## What to produce
The answer must be an exact copy of the lines from the one containing "- B4Rh5 (P63/mmc): unit" through the final line of the material, both included, and nothing else.

+++

Reported measurements

- Li1.36Ni0.79N (P6/mmm): unit cell (measured) a = 3.77 Å, c = 3.53 Å
- HfGeSe (P4/nmm): unit cell (measured) a = 3.69 Å, c = 8.2 Å, 18.6 Å³ per atom
- SiO2 (C2/m, 240 K): unit cell (measured) 19.5 Å³ per atom
- KC2O2N5H2 (P21/c, 293 K): unit cell (measured) 12.6 Å³ per atom
- EuIn4Au (Cmcm, 296 K): unit cell (measured) a = 4.61 Å, b = 17.05 Å, c = 7.55 Å, 24.7 Å³ per atom
- Na2MnH4(SeO5)2 (P21/c): unit cell (measured) a = 5.92 Å, b = 13.32 Å, c = 5.7 Å
- Hg3AsBrO4 (P213): unit cell (measured) a = 8.46 Å, 16.8 Å³ per atom
- SrV2P2O10 (Fdd2, powder, face-centered orthorhombic): unit cell (measured) a = 12.01 Å, b = 15.92 Å, c = 7.21 Å
- C9H9NO4 (Pna21, 120 K): unit cell (measured) a = 13.55 Å, b = 5.02 Å, c = 12.94 Å
- B4Rh5 (P63/mmc): unit cell (measured) a = 3.31 Å, c = 20.39 Å, 10.7 Å³ per atom
- NaBF4 (Cmcm, powder, 293 K): unit cell (measured) a = 6.84 Å, b = 6.27 Å, c = 6.79 Å
- Sr2Fe0.25Ni0.75Te0.91O6 (C2/m, 295 K): unit cell (measured) b = 5.6 Å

+++

## Task solution
- B4Rh5 (P63/mmc): unit cell (measured) a = 3.31 Å, c = 20.39 Å, 10.7 Å³ per atom
- NaBF4 (Cmcm, powder, 293 K): unit cell (measured) a = 6.84 Å, b = 6.27 Å, c = 6.79 Å
- Sr2Fe0.25Ni0.75Te0.91O6 (C2/m, 295 K): unit cell (measured) b = 5.6 Å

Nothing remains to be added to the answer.